Locale: fr_CA French (Canada) | ISO 639-1 code: fr
I'm just guessing at all this. I have not thought it through, nor have I tested any of this. So buyer-beware, this solution is worth every penny you paid for it. Good luck.
Here is the entire class, with a public static void main to use as demonstration.
package work.basil.example;
import java.util.*;
public class LocaleLookup
{
private Map < Locale, String > mapLocaleToTwoLetterLangCode;
public LocaleLookup ( )
{
this.mapLocaleToTwoLetterLangCode = new HashMap <>( Locale.getAvailableLocales().length );
this.makeMaps();
System.out.println( "mapLocaleToTwoLetterLangCode = " + mapLocaleToTwoLetterLangCode );
}
private void makeMaps ( )
{
// Get all locales.
Set < Locale > locales = Set.of( Locale.getAvailableLocales() );
// Get all languages, per 2-letter code.
Set < String > twoLetterLanguageCodes = Set.of( Locale.getISOLanguages() ); // Returns: An array of ISO 639 two-letter language codes.

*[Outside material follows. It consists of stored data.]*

Be -8.259 -5.783 -1.207
Be -8.264 -2.5 -1.2
O -5.104 -0.843 -1.153
O -5.113 -4.14 -1.145
In -3.765 -9.109 -0.794
In -3.755 -5.792 -0.772
In -3.756 -2.492 -0.765
O -2.389 -7.457 -0.171
O -2.389 -0.832 -0.166
O -2.395 -4.149 -0.144

One interstitial O atom (Be12In24O49, charge -2), loosely relaxed in r2SCAN:
85
Lattice="0 -9.9313 0 -9.9338 0 0 0 0 -10.0379" pbc="T T T"
O -7.539 -2.483 -9.877
O -7.588 -9.334 -9.797
O -7.588 -5.563 -9.796
In -6.366 -7.449 -9.499
In -6.173 -4.114 -9.285
In -6.173 -0.852 -9.286
O -4.871 -9.081 -8.875
O -4.872 -5.817 -8.874
Be -1.662 -7.449 -8.761
Be -1.698 -4.13 -8.765
O -4.819 -2.483 -8.845
Be -1.697 -0.836 -8.764
O -0.158 -7.449 -8.62
O -0.202 -4.119 -8.591
O -0.202 -0.847 -8.59
In -8.9 -9.128 -8.128
In -8.901 -5.77 -8.129
In -8.893 -2.483 -8.125
O -7.475 -7.448 -7.565
O -2.522 -7.449 -7.459
O -7.487 -4.081 -7.528
O -2.559 -4.148 -7.469
O -7.486 -0.886 -7.529
O -2.558 -0.818 -7.469
In -3.982 -9.088 -6.906
In -3.982 -5.809 -6.905
In -3.96 -2.484 -6.863
O -5.143 -7.449 -6.301
O -5.14 -4.141 -6.333
O -5.14 -0.826 -6.332
O -9.819 -9.102 -6.151
Be -6.655 -7.449 -6.225
O -9.819 -5.795 -6.152
Be -6.657 -4.095 -6.241
O -9.836 -2.484 -6.155
Be -6.657 -0.871 -6.241
In -1.231 -4.145 -5.754
In -1.23 -0.822 -5.754
In -1.237 -7.448 -5.709
O -2.576 -2.483 -5.155
O -2.615 -9.101 -5.138
O -2.617 -5.796 -5.137
O -7.372 -4.08 -4.899
O -7.372 -0.886 -4.9
O -7.382 -7.449 -4.834
In -8.712 -9.137 -4.26
In -8.713 -5.762 -4.261
In -8.715 -2.483 -4.248
O -0.162 -4.124 -3.862
O -0.162 -0.842 -3.862
O -0.124 -7.449 -3.841
Be -3.253 -2.483 -3.764
Be -3.337 -9.072 -3.746
Be -3.338 -5.826 -3.745
O -4.765 -2.483 -3.681
O -4.846 -9.053 -3.606
O -4.847 -5.845 -3.604
In -5.974 -4.113 -3.137
In -5.974 -0.853 -3.138
In -6.163 -7.449 -2.935
O -7.477 -9.443 -2.597
O -7.479 -5.452 -2.596
O -2.455 -9.106 -2.454
O -2.456 -5.792 -2.453
O -7.388 -2.483 -2.538
O -2.42 -2.484 -2.456
In -0.993 -4.15 -1.863
In -0.994 -0.817 -1.864
In -0.977 -7.448 -1.833
O -9.788 -9.117 -1.295
O -7.68 -7.448 -1.293
O -9.789 -5.78 -1.293
O -9.743 -2.483 -1.347
Be -8.204 -8.913 -1.225
Be -8.204 -5.984 -1.224
Be -8.221 -2.483 -1.23
O -4.966 -7.449 -1.136
O -5.042 -4.122 -1.142
O -5.041 -0.844 -1.143
In -3.716 -9.113 -0.695
In -3.717 -5.785 -0.694
In -3.722 -2.482 -0.721
O -2.359 -7.449 -0.095
O -2.369 -4.123 -0.113
O -2.368 -0.843 -0.113

One interstitial O atom (Be12In24O49, charge -1, atomic moments summing to 0.9 μB), loosely relaxed in r2SCAN:
85
Lattice="0 -9.9313 0 -9.9338 0 0 0 0 -10.0379" pbc="T T T"
O -7.546 -2.491 -9.869
O -7.569 -9.287 -9.783
O -7.571 -5.635 -9.803
In -6.27 -7.457 -9.385
In -6.179 -4.122 -9.274
In -6.179 -0.859 -9.264
O -4.856 -9.092 -8.868
O -4.858 -5.814 -8.87
Be -1.671 -7.451 -8.774
Be -1.7 -4.132 -8.774
O -4.833 -2.489 -8.846
Be -1.701 -0.838 -8.771
O -0.161 -7.454 -8.654
O -0.199 -4.13 -8.616
O -0.2 -0.845 -8.612
In -8.914 -9.126 -8.119
In -8.915 -5.782 -8.125
In -8.91 -2.488 -8.129
O -7.477 -7.451 -7.56
O -2.518 -7.45 -7.465
O -7.497 -4.106 -7.53
O -2.551 -4.142 -7.47
O -7.498 -0.881 -7.517
O -2.552 -0.825 -7.468
In -3.961 -9.098 -6.894
In -3.96 -5.801 -6.897
In -3.959 -2.484 -6.866
O -5.133 -7.448 -6.318
O -5.145 -4.144 -6.345
O -5.144 -0.824 -6.341
O -9.816 -9.1 -6.15
Be -6.646 -7.449 -6.235
O -9.816 -5.797 -6.154
Be -6.658 -4.11 -6.237
O -9.83 -2.483 -6.154
Be -6.658 -0.857 -6.226
In -1.231 -4.139 -5.753
In -1.231 -0.826 -5.75
In -1.235 -7.448 -5.716
O -2.592 -9.102 -5.142
O -2.59 -5.793 -5.145
O -2.582 -2.482 -5.15
O -7.368 -4.092 -4.879
O -7.366 -0.855 -4.866
O -7.366 -7.446 -4.849
In -8.715 -9.118 -4.264
In -8.713 -5.77 -4.271
In -8.719 -2.48 -4.252
O -0.146 -4.128 -3.861
O -0.145 -0.832 -3.857
Be -3.303 -9.089 -3.756
O -0.117 -7.446 -3.837
Be -3.299 -5.804 -3.758
Be -3.272 -2.48 -3.766
O -4.785 -2.474 -3.671
O -4.815 -9.081 -3.638
O -4.81 -5.803 -3.642
In -6.041 -7.438 -3.06
In -5.981 -4.111 -3.128
In -5.983 -0.837 -3.117
O -7.426 -9.262 -2.579
O -7.419 -5.606 -2.599
O -2.452 -9.104 -2.452
O -2.45 -5.795 -2.453
O -7.402 -2.473 -2.529
O -2.438 -2.483 -2.458
In -1.015 -4.135 -1.869
In -1.015 -0.83 -1.865
In -0.982 -7.45 -1.833
O -9.8 -9.141 -1.303
O -9.794 -5.756 -1.319
O -9.756 -2.483 -1.341
Be -8.249 -8.955 -1.186
O -7.81 -7.451 -1.194
Be -8.241 -5.943 -1.223
Be -8.24 -2.483 -1.216
O -5.031 -7.449 -1.148
O -5.069 -4.131 -1.141
O -5.071 -0.837 -1.136
In -3.728 -9.115 -0.706
In -3.728 -5.786 -0.708
In -3.74 -2.483 -0.72
O -2.379 -7.449 -0.109
O -2.387 -4.126 -0.119
O -2.387 -0.843 -0.116

One interstitial Be atom (Be13In24O48, charge +2), loosely relaxed in r2SCAN:
85
Lattice="0 -9.9313 0 -9.9338 0 0 0 0 -10.0379" pbc="T T T"
O -7.584 -5.831 -9.897
O -7.586 -2.45 -9.898
O -7.665 -9.106 -9.806
Be -9.893 -9.101 -9.744
In -6.198 -7.444 -9.321
In -6.2 -4.141 -9.295
In -6.199 -0.839 -9.321
O -4.883 -9.107 -8.887
O -0.134 -7.778 -8.851
O -4.86 -5.806 -8.889
O -4.86 -2.475 -8.89
O -0.137 -0.493 -8.852
Be -1.694 -7.508 -8.82
Be -1.72 -4.14 -8.831
Be -1.694 -0.766 -8.82
O -0.201 -4.14 -8.706
In -8.936 -5.804 -8.209
In -8.934 -2.48 -8.207
In -8.638 -9.108 -7.697
O -7.536 -4.141 -7.602
O -7.45 -7.38 -7.518
O -2.473 -7.446 -7.504
O -2.539 -4.14 -7.514
O -7.45 -0.903 -7.518
O -2.474 -0.833 -7.504
In -3.939 -9.106 -6.931
In -3.946 -5.781 -6.923
In -3.945 -2.496 -6.924
O -5.174 -4.138 -6.44
O -5.09 -7.447 -6.341
O -9.833 -5.853 -6.254
Be -6.68 -4.14 -6.295
O -9.834 -2.427 -6.255
O -5.091 -0.832 -6.34
Be -6.585 -7.399 -6.2
Be -6.586 -0.882 -6.199
O -9.852 -9.107 -6.057
In -1.226 -4.141 -5.805
In -1.287 -7.439 -5.7
In -1.289 -0.843 -5.699
O -2.606 -9.106 -5.164
O -2.592 -5.776 -5.173
O -2.593 -2.505 -5.172
O -7.361 -7.47 -4.865
O -7.383 -4.14 -4.911
O -7.361 -0.813 -4.865
In -8.709 -5.791 -4.328
In -8.712 -2.489 -4.327
In -8.708 -9.106 -4.218
O -0.136 -4.14 -3.91
Be -3.316 -9.106 -3.789
O -0.125 -7.443 -3.844
Be -3.331 -5.763 -3.809
Be -3.331 -2.518 -3.808
O -0.126 -0.837 -3.842
O -4.839 -5.776 -3.698
O -4.839 -2.506 -3.693
O -4.813 -9.107 -3.616
In -5.995 -7.434 -3.131
In -6.039 -4.142 -3.128
In -5.996 -0.85 -3.13
O -7.46 -5.799 -2.558
O -7.461 -2.481 -2.558
O -7.429 -9.108 -2.512
O -2.429 -9.107 -2.493
O -2.491 -5.775 -2.493
O -2.489 -2.506 -2.492
In -1.11 -7.392 -1.962
In -1.11 -0.886 -1.958
In -1.032 -4.141 -1.907
O -9.817 -5.811 -1.304
O -9.819 -2.468 -1.302
O -9.794 -9.104 -1.237
Be -8.21 -9.106 -1.221
O -5.108 -7.447 -1.161
Be -8.294 -5.807 -1.248
O -5.134 -4.141 -1.153
Be -8.296 -2.473 -1.249
O -5.109 -0.833 -1.16
In -3.776 -9.106 -0.77
In -3.769 -5.783 -0.74
In -3.77 -2.496 -0.741
O -2.386 -7.473 -0.165
O -2.416 -4.141 -0.169
O -2.388 -0.807 -0.165

One interstitial In atom (Be12In25O48, charge +3), loosely relaxed in r2SCAN:
85
Lattice="0 -9.9313 0 -9.9338 0 0 0 0 -10.0379" pbc="T T T"
O -7.552 -5.783 -9.952
O -7.553 -2.492 -9.954
O -7.552 -9.105 -9.895
In -6.209 -4.139 -9.366
In -6.222 -7.432 -9.331
In -6.223 -0.847 -9.329
O -4.871 -9.106 -8.985
Be -1.633 -7.402 -8.892
O -4.868 -5.794 -8.867
O -4.868 -2.484 -8.865
Be -1.634 -0.876 -8.892
O -0.139 -7.453 -8.793
Be -1.709 -4.139 -8.832
O -0.141 -0.822 -8.794
O -0.209 -4.137 -8.716
In -8.949 -9.104 -8.175
In -8.949 -5.768 -8.23
In -8.949 -2.505 -8.231
O -7.55 -7.38 -7.622
O -2.466 -7.377 -7.563
O -7.496 -4.135 -7.617
O -7.552 -0.892 -7.623
O -2.467 -0.904 -7.563
O -2.539 -4.14 -7.515
In -3.662 -9.107 -7.329
In -3.938 -5.758 -6.937
In -3.937 -2.522 -6.935
O -5.173 -7.538 -6.53
O -5.175 -0.746 -6.533
Be -6.73 -7.259 -6.38
Be -6.732 -1.022 -6.382
Be -6.678 -4.139 -6.304
O -5.157 -4.141 -6.343
O -9.843 -9.108 -6.181
O -9.803 -5.799 -6.216
O -9.805 -2.481 -6.218
In -1.221 -7.429 -5.773
In -1.234 -4.141 -5.802
In -1.223 -0.854 -5.773
O -2.712 -9.106 -5.261
In -5.615 -9.109 -5.224
O -2.611 -5.821 -5.205
O -2.612 -2.461 -5.204
O -7.231 -7.579 -4.915
O -7.384 -4.142 -4.916
O -7.232 -0.705 -4.915
In -8.77 -5.752 -4.314
In -8.77 -2.531 -4.318
In -8.811 -9.108 -4.207
O -0.117 -7.419 -3.889
O -0.19 -4.141 -3.904
O -0.118 -0.865 -3.888
Be -3.185 -9.106 -3.783
O -4.857 -5.869 -3.759
Be -3.323 -5.83 -3.817
Be -3.324 -2.451 -3.816
O -4.858 -2.413 -3.759
O -4.723 -9.107 -3.433
In -5.957 -4.144 -3.227
In -6.086 -7.327 -2.887
In -6.086 -0.957 -2.886
O -7.363 -9.109 -2.555
O -7.488 -5.749 -2.593
O -7.489 -2.534 -2.594
O -2.367 -9.107 -2.51
O -2.496 -5.81 -2.505
O -2.497 -2.47 -2.503
In -1.015 -7.43 -1.891
In -1.09 -4.141 -1.942
In -1.015 -0.853 -1.89
O -9.722 -9.107 -1.512
O -9.814 -5.759 -1.361
O -9.815 -2.523 -1.36
Be -8.314 -5.746 -1.255
Be -8.314 -2.534 -1.256
Be -8.246 -9.107 -1.231
O -5.1 -4.139 -1.224
O -5.063 -7.436 -1.109
O -5.065 -0.843 -1.109
In -3.719 -9.106 -0.808
In -3.738 -5.777 -0.722
In -3.738 -2.501 -0.72
O -2.397 -7.457 -0.187
O -2.415 -4.14 -0.165
O -2.397 -0.821 -0.187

for ( Locale locale : locales )
{
for ( String twoLetterLanguageCode : twoLetterLanguageCodes )
{
if ( locale.getLanguage().equals( new Locale( twoLetterLanguageCode ).getLanguage() ) )
{
this.mapLocaleToTwoLetterLangCode.put( locale , twoLetterLanguageCode );
break;
}
}
}
// System.out.println( "locales = " + locales );
// System.out.println( "twoLetterLanguageCodes = " + twoLetterLanguageCodes );
}
public String lookupTwoLetterLanguageCode ( final Locale locale )
{
String code = this.mapLocaleToTwoLetterLangCode.get( locale );
Objects.requireNonNull( code );
return code;
}
public static void main ( String[] args )
{
LocaleLookup localeLookup = new LocaleLookup();
Locale locale = Locale.CANADA_FRENCH;
String code = localeLookup.lookupTwoLetterLanguageCode( locale );
System.out.println( "Locale: " + locale.toString() + " " + locale.getDisplayName( Locale.getDefault() ) + " | ISO 639-1 code: " + code );
}
}
And here is the map I produce in a pre-release version of Java 15. Note this may be incorrect, as I have seen some goofiness with locales in the pre-release version.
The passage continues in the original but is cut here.